▸ Task objective: Restate every record exactly, with nothing skipped.

[Stored data]

Computed values

When gamma-molybdenum monocarbide (at 9 GPa) is calculated with RPBE (remark: without LO-TO splitting), the highest-frequency Γ mode without LO–TO splitting is 614 cm^-1.
We ran DFT-PBEsol on tetragonal Li4AgF5 [No. 139] (remark: without LO-TO splitting) and found that its highest-frequency Γ mode without LO–TO splitting is 613 cm^-1.
When rhombohedral CuAlTi2O6 [No. 146] (biaxial ε∥ = -2.25%, (0001) plane) is calculated with r2SCAN+D3(BJ)-ATM (remark: without LO-TO splitting), the highest-frequency Γ mode without LO–TO splitting is 763 cm^-1.
We ran MEAM (force field) on rhombohedral MnFeCo3Ni3 [No. 166] (remark: without LO-TO splitting) and found that its highest-frequency Γ mode without LO–TO splitting is 306 cm^-1.
We ran MACE-MPA-0 (machine-learned potential) on wurtzite magnesium oxide [No. 186] (biaxial ε∥ = +3%, (11-20) plane) (remark: without LO-TO splitting) and found that its highest-frequency Γ mode without LO–TO splitting is 496 cm^-1. In experiments on unstrained MgO (rocksalt, Fm-3m), the highest zone-centre phonon is 396 cm⁻¹ (single crystal, 300 K, infrared spectroscopic ellipsometry).
We ran DFT (LDA) on tetragonal lanthanum oxychloride (LaOCl) [No. 129] (remark: without LO-TO splitting) and found that its highest-frequency Γ mode without LO–TO splitting is 472 cm^-1.
We ran DFT-PBEsol on trigonal Sn3SSeTe [No. 156] (remark: without LO-TO splitting) and found that its highest-frequency Γ mode without LO–TO splitting is 191 cm^-1.
When a sheet of CdPSe3 (+1% biaxial strain in its plane) is calculated with PET-MAD-S 1.6+D3(BJ) (machine-learned potential) (remark: doubtful; without LO-TO splitting), the highest-frequency Γ mode without LO–TO splitting is 457 cm^-1.
When rock salt tin antimonide is calculated with DFT (LDA) (remark: without LO-TO splitting), the highest-frequency Γ mode without LO–TO splitting is 87 cm^-1.
We ran GFN1-xTB (tight binding) on zinc blende gallium arsenide (under uniaxial strain of +3% in the [110] direction) (remark: without LO-TO splitting) and found that its highest-frequency Γ mode without LO–TO splitting is 214 cm^-1. In experiments on unstrained GaAs (F-43m), the highest zone-centre phonon is 269.1 cm⁻¹ (polycrystal, 295 K, micro-Raman).
When orthorhombic Ru3Cu [No. 25] is calculated with DFT-PBEsol (remark: without LO-TO splitting), the highest-frequency Γ mode without LO–TO splitting is 258 cm^-1.
We ran revPBE on cubic Ta3AlC [No. 221] (remark: without LO-TO splitting) and found that its highest-frequency Γ mode without LO–TO splitting is 691 cm^-1.
We ran DFT (LDA) on rock salt gallium nitride (biaxial ε∥ = -1.5%, (001) plane) (remark: without LO-TO splitting) and found that its highest-frequency Γ mode without LO–TO splitting is 317 cm^-1. In the lab, unstrained GaN (F-43m) shows a highest zone-centre phonon of 552 cm⁻¹.
When MgAl [R-3m] (-1% uniaxial strain along [1-100]) is calculated with PET-OMat-S (machine-learned potential) (remark: without LO-TO splitting), the highest-frequency Γ mode without LO–TO splitting is 287 cm^-1.
We ran PET-OMat-S+D3(BJ) (machine-learned potential) on trigonal YSc2N3 [No. 164] (under uniaxial strain of +1% in the [0001] direction) (remark: without LO-TO splitting) and found that its highest-frequency Γ mode without LO–TO splitting is 620 cm^-1.
We ran PET-OMat-S (machine-learned potential) on Sn2GeSi3N8 [Pm] (remark: without LO-TO splitting) and found that its highest-frequency Γ mode without LO–TO splitting is 977 cm^-1.
When an ultrathin sheet of carbon (C) is calculated with WC (remark: without LO-TO splitting), the highest-frequency Γ mode without LO–TO splitting is 1589 cm^-1.
When tetragonal In3GaSe4 [No. 121] is calculated with DFT-PBEsol (remark: without LO-TO splitting), the highest-frequency Γ mode without LO–TO splitting is 254 cm^-1.
When tetragonal Bi2IrMnO6 [No. 99] is calculated with MACE-MPA-0 (machine-learned potential) (remark: doubtful: it relaxed to a cell whose proportions differ from the given one's by over 8%; without LO-TO splitting), the highest-frequency Γ mode without LO–TO splitting is 633 cm^-1.
We ran DFT (LDA) on Cs2SnPbCl6 [P4/mmm] (remark: without LO-TO splitting) and found that its highest-frequency Γ mode without LO–TO splitting is 259 cm^-1.
When trigonal SiGe [No. 164] (biaxial ε∥ = +3%, (0001) plane) is calculated with Tersoff (force field) (remark: without LO-TO splitting), the highest-frequency Γ mode without LO–TO splitting is 465 cm^-1. In experiments on Si0.5Ge0.5 (diamond-type random alloy, Fd-3m), the highest zone-centre phonon is 490 cm⁻¹ (film, 300 K, Raman scattering).
When rhombohedral ZrVH4 [No. 166] is calculated with MACE-MPA-0 (machine-learned potential) (remark: without LO-TO splitting), the highest-frequency Γ mode without LO–TO splitting is 1320 cm^-1.
When orthorhombic hafnium monosilicide (HfSi) [No. 65] is calculated with DFT-PBE (remark: without LO-TO splitting), the highest-frequency Γ mode without LO–TO splitting is 308 cm^-1.
We ran DFT-PBEsol on Tl2SiF6 [Fm-3m] (remark: without LO-TO splitting) and found that its highest-frequency Γ mode without LO–TO splitting is 697 cm^-1. Experiment gives it a highest zone-centre phonon of 690 cm⁻¹ (powder, ATR infrared spectroscopy).
When tetragonal InGa3Al2N6 [No. 115] (biaxial ε∥ = -0.75%, (110) plane) is calculated with DFT-PBE (remark: without LO-TO splitting), the highest-frequency Γ mode without LO–TO splitting is 753 cm^-1.
When zinc blende cadmium oxide is calculated with DFT (LDA) (remark: without LO-TO splitting), the highest-frequency Γ mode without LO–TO splitting is 354 cm^-1. When CdO (rocksalt, Fm-3m) is measured, the highest zone-centre phonon is 262 cm⁻¹ (infrared measurements).
When Mg2Br3I [P-6m2] is calculated with DFT (LDA) (remark: without LO-TO splitting), the highest-frequency Γ mode without LO–TO splitting is 298 cm^-1.
When Ca2OsH6 [Fm-3m] (+2% biaxial strain in the (110) plane, other dimensions held) is calculated with DFT-PBE (remark: without LO-TO splitting), the highest-frequency Γ mode without LO–TO splitting is 1910 cm^-1.
We ran PBEsol+D3(BJ) on NaCuSe [P4/nmm] (+2.4% uniaxial strain along [110]) (remark: without LO-TO splitting) and found that its highest-frequency Γ mode without LO–TO splitting is 224 cm^-1.
When monoclinic Mg2Sn2GeO8 [No. 12] is calculated with MACE-MPA-0 (machine-learned potential) (remark: without LO-TO splitting), the highest-frequency Γ mode without LO–TO splitting is 686 cm^-1.
When rhombohedral CdZnO2 [No. 160] is calculated with DFT (LDA) (remark: without LO-TO splitting), the highest-frequency Γ mode without LO–TO splitting is 563 cm^-1.
We ran Stillinger-Weber (force field) on wurtzite cadmium sulphide [No. 186] (strained +2.25% in shear between [11-20] and [0001]) (remark: without LO-TO splitting) and found that its highest-frequency Γ mode without LO–TO splitting is 385 cm^-1. As measured, CdS (F-43m) has a highest zone-centre phonon of 246 cm⁻¹ (film, 4.1 nm, 100 K, in situ resonant Raman).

▸ Written reply:
Computed values

When gamma-molybdenum monocarbide (at 9 GPa) is calculated with RPBE (remark: without LO-TO splitting), the highest-frequency Γ mode without LO–TO splitting is 614 cm^-1.
We ran DFT-PBEsol on tetragonal Li4AgF5 [No. 139] (remark: without LO-TO splitting) and found that its highest-frequency Γ mode without LO–TO splitting is 613 cm^-1.
When rhombohedral CuAlTi2O6 [No. 146] (biaxial ε∥ = -2.25%, (0001) plane) is calculated with r2SCAN+D3(BJ)-ATM (remark: without LO-TO splitting), the highest-frequency Γ mode without LO–TO splitting is 763 cm^-1.
We ran MEAM (force field) on rhombohedral MnFeCo3Ni3 [No. 166] (remark: without LO-TO splitting) and found that its highest-frequency Γ mode without LO–TO splitting is 306 cm^-1.
We ran MACE-MPA-0 (machine-learned potential) on wurtzite magnesium oxide [No. 186] (biaxial ε∥ = +3%, (11-20) plane) (remark: without LO-TO splitting) and found that its highest-frequency Γ mode without LO–TO splitting is 496 cm^-1. In experiments on unstrained MgO (rocksalt, Fm-3m), the highest zone-centre phonon is 396 cm⁻¹ (single crystal, 300 K, infrared spectroscopic ellipsometry).
We ran DFT (LDA) on tetragonal lanthanum oxychloride (LaOCl) [No. 129] (remark: without LO-TO splitting) and found that its highest-frequency Γ mode without LO–TO splitting is 472 cm^-1.
We ran DFT-PBEsol on trigonal Sn3SSeTe [No. 156] (remark: without LO-TO splitting) and found that its highest-frequency Γ mode without LO–TO splitting is 191 cm^-1.
When a sheet of CdPSe3 (+1% biaxial strain in its plane) is calculated with PET-MAD-S 1.6+D3(BJ) (machine-learned potential) (remark: doubtful; without LO-TO splitting), the highest-frequency Γ mode without LO–TO splitting is 457 cm^-1.
When rock salt tin antimonide is calculated with DFT (LDA) (remark: without LO-TO splitting), the highest-frequency Γ mode without LO–TO splitting is 87 cm^-1.
We ran GFN1-xTB (tight binding) on zinc blende gallium arsenide (under uniaxial strain of +3% in the [110] direction) (remark: without LO-TO splitting) and found that its highest-frequency Γ mode without LO–TO splitting is 214 cm^-1. In experiments on unstrained GaAs (F-43m), the highest zone-centre phonon is 269.1 cm⁻¹ (polycrystal, 295 K, micro-Raman).
When orthorhombic Ru3Cu [No. 25] is calculated with DFT-PBEsol (remark: without LO-TO splitting), the highest-frequency Γ mode without LO–TO splitting is 258 cm^-1.
We ran revPBE on cubic Ta3AlC [No. 221] (remark: without LO-TO splitting) and found that its highest-frequency Γ mode without LO–TO splitting is 691 cm^-1.
We ran DFT (LDA) on rock salt gallium nitride (biaxial ε∥ = -1.5%, (001) plane) (remark: without LO-TO splitting) and found that its highest-frequency Γ mode without LO–TO splitting is 317 cm^-1. In the lab, unstrained GaN (F-43m) shows a highest zone-centre phonon of 552 cm⁻¹.
When MgAl [R-3m] (-1% uniaxial strain along [1-100]) is calculated with PET-OMat-S (machine-learned potential) (remark: without LO-TO splitting), the highest-frequency Γ mode without LO–TO splitting is 287 cm^-1.
We ran PET-OMat-S+D3(BJ) (machine-learned potential) on trigonal YSc2N3 [No. 164] (under uniaxial strain of +1% in the [0001] direction) (remark: without LO-TO splitting) and found that its highest-frequency Γ mode without LO–TO splitting is 620 cm^-1.
We ran PET-OMat-S (machine-learned potential) on Sn2GeSi3N8 [Pm] (remark: without LO-TO splitting) and found that its highest-frequency Γ mode without LO–TO splitting is 977 cm^-1.
When an ultrathin sheet of carbon (C) is calculated with WC (remark: without LO-TO splitting), the highest-frequency Γ mode without LO–TO splitting is 1589 cm^-1.
When tetragonal In3GaSe4 [No. 121] is calculated with DFT-PBEsol (remark: without LO-TO splitting), the highest-frequency Γ mode without LO–TO splitting is 254 cm^-1.
When tetragonal Bi2IrMnO6 [No. 99] is calculated with MACE-MPA-0 (machine-learned potential) (remark: doubtful: it relaxed to a cell whose proportions differ from the given one's by over 8%; without LO-TO splitting), the highest-frequency Γ mode without LO–TO splitting is 633 cm^-1.
We ran DFT (LDA) on Cs2SnPbCl6 [P4/mmm] (remark: without LO-TO splitting) and found that its highest-frequency Γ mode without LO–TO splitting is 259 cm^-1.
When trigonal SiGe [No. 164] (biaxial ε∥ = +3%, (0001) plane) is calculated with Tersoff (force field) (remark: without LO-TO splitting), the highest-frequency Γ mode without LO–TO splitting is 465 cm^-1. In experiments on Si0.5Ge0.5 (diamond-type random alloy, Fd-3m), the highest zone-centre phonon is 490 cm⁻¹ (film, 300 K, Raman scattering).
When rhombohedral ZrVH4 [No. 166] is calculated with MACE-MPA-0 (machine-learned potential) (remark: without LO-TO splitting), the highest-frequency Γ mode without LO–TO splitting is 1320 cm^-1.
When orthorhombic hafnium monosilicide (HfSi) [No. 65] is calculated with DFT-PBE (remark: without LO-TO splitting), the highest-frequency Γ mode without LO–TO splitting is 308 cm^-1.
We ran DFT-PBEsol on Tl2SiF6 [Fm-3m] (remark: without LO-TO splitting) and found that its highest-frequency Γ mode without LO–TO splitting is 697 cm^-1. Experiment gives it a highest zone-centre phonon of 690 cm⁻¹ (powder, ATR infrared spectroscopy).
When tetragonal InGa3Al2N6 [No. 115] (biaxial ε∥ = -0.75%, (110) plane) is calculated with DFT-PBE (remark: without LO-TO splitting), the highest-frequency Γ mode without LO–TO splitting is 753 cm^-1.
When zinc blende cadmium oxide is calculated with DFT (LDA) (remark: without LO-TO splitting), the highest-frequency Γ mode without LO–TO splitting is 354 cm^-1. When CdO (rocksalt, Fm-3m) is measured, the highest zone-centre phonon is 262 cm⁻¹ (infrared measurements).
When Mg2Br3I [P-6m2] is calculated with DFT (LDA) (remark: without LO-TO splitting), the highest-frequency Γ mode without LO–TO splitting is 298 cm^-1.
When Ca2OsH6 [Fm-3m] (+2% biaxial strain in the (110) plane, other dimensions held) is calculated with DFT-PBE (remark: without LO-TO splitting), the highest-frequency Γ mode without LO–TO splitting is 1910 cm^-1.
We ran PBEsol+D3(BJ) on NaCuSe [P4/nmm] (+2.4% uniaxial strain along [110]) (remark: without LO-TO splitting) and found that its highest-frequency Γ mode without LO–TO splitting is 224 cm^-1.
When monoclinic Mg2Sn2GeO8 [No. 12] is calculated with MACE-MPA-0 (machine-learned potential) (remark: without LO-TO splitting), the highest-frequency Γ mode without LO–TO splitting is 686 cm^-1.
When rhombohedral CdZnO2 [No. 160] is calculated with DFT (LDA) (remark: without LO-TO splitting), the highest-frequency Γ mode without LO–TO splitting is 563 cm^-1.
We ran Stillinger-Weber (force field) on wurtzite cadmium sulphide [No. 186] (strained +2.25% in shear between [11-20] and [0001]) (remark: without LO-TO splitting) and found that its highest-frequency Γ mode without LO–TO splitting is 385 cm^-1. As measured, CdS (F-43m) has a highest zone-centre phonon of 246 cm⁻¹ (film, 4.1 nm, 100 K, in situ resonant Raman).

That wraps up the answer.